#### Problem description:
Whenever the string "calculated" turns up in a line of the data below, copy that line.

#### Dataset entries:
+---+

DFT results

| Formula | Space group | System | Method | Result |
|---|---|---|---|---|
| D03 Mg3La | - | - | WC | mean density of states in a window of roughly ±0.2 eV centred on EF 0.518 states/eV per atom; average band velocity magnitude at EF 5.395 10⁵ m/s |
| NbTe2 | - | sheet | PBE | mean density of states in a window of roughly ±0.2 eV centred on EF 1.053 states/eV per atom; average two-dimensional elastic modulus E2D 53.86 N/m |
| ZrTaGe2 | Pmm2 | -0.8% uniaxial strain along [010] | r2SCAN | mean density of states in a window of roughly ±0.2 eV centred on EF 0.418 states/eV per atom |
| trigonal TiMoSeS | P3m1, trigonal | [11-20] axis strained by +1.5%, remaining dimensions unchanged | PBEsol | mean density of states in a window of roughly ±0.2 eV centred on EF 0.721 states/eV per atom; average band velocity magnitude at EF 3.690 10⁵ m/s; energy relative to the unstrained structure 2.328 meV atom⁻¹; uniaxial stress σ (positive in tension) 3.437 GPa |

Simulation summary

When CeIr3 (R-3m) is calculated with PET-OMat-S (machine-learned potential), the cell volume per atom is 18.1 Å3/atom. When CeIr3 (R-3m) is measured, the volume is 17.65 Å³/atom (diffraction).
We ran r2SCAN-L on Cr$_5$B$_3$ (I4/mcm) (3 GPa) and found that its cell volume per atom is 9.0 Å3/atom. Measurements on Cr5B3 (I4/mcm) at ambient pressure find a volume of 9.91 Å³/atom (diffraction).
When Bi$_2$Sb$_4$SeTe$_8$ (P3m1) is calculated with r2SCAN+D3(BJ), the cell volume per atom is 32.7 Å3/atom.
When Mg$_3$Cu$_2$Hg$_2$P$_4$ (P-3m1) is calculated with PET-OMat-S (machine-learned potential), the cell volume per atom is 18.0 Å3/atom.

+---+

#### Task answer:
When CeIr3 (R-3m) is calculated with PET-OMat-S (machine-learned potential), the cell volume per atom is 18.1 Å3/atom. When CeIr3 (R-3m) is measured, the volume is 17.65 Å³/atom (diffraction).
When Bi$_2$Sb$_4$SeTe$_8$ (P3m1) is calculated with r2SCAN+D3(BJ), the cell volume per atom is 32.7 Å3/atom.
When Mg$_3$Cu$_2$Hg$_2$P$_4$ (P-3m1) is calculated with PET-OMat-S (machine-learned potential), the cell volume per atom is 18.0 Å3/atom.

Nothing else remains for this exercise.